I feel like the little red hen. No one wants to help me make bread, but everyone wants a piece of it when it’s already made.
— Little Red Hen
Dear Hen: Your boyfriend should pay the market amount for rent (check local comparables). As it is, you derive the benefits of ownership; he believes if he contributes equally, he should also benefit equally.
Don’t cave to his pressure. Adding his name to the deed would have major legal and financial consequences. For instance, you could not refinance, sell or make changes without him signing off on it. If he wants to be a co-owner, he should offer to purchase (not be given) half the house at its current market value. Why doesn’t he make this offer?
But this isn’t only about the money. Your property has become a symbol of all you would give up if you got married. Perhaps you’ve learned that you shouldn’t cohabit outside of marriage.
You two would benefit from going through the process of getting a prenup, whether or not you decide to get married. You will emerge with transparency and insight together – or you will break under the weight of the negotiation.
Dear Amy: Last year my adult son and his girlfriend lived with us for several months. This girl and I became fast friends. When they broke up, it broke both our hearts. We have stayed friends but don’t really communicate much.
Since then, my son has met a wonderful girl and they have their own place. She is smart, sweet and kind, and I love her, but whenever I think of her and my son, I always think “son and ex-girlfriend’s name.” I have to focus before I speak to her, or about her, and I’m terribly afraid the other girl’s name is going to spill out of my mouth.
Do you have any suggestions how I can get this other girl’s name out of my head?
— Tripping Over My Tongue
Dear Tripping: Practice. Look at a photo of your son and his girlfriend. Set their names to a familiar tune (like “Happy Birthday”). Sing, “Happy ‘Charlie’ and ‘Susan’, etc., until you are sick of both of their names. This should cement them together in your mind.

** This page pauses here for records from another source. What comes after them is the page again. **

Calculated properties

| Compound | Symmetry | Case | Method | Volume [A^3/atom] |
|---|---|---|---|---|
| InGa2B2As5 | R3m | under 6 GPa pressure | HISS+SOC | 19 |
| MgZnSe2 | R-3m | -1.2% biaxial strain in the (10-10) plane | PBEsol | 19 |
| intermetallic Mg6Ir2Cu | P-3m1 | - | HSEsol | 16 |
| LiHfIrGe (lithium hafnium iridium germanide) | F-43m | - | r²SCAN | 15 |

Dear Amy: I’m replying to “Mom Who Cares” about her possibly depressed teen daughter. I went through this, and my daughters didn’t talk to me either, which is hard on a loving mom.
This mom should check her daughter’s iron levels, since lack of iron can cause fatigue. She should keep a close eye on her, but back off a bit, because it’s annoying to be asked “what’s wrong” all the time.
— Been There
Dear Been There: Definitely check those iron levels! Thank you.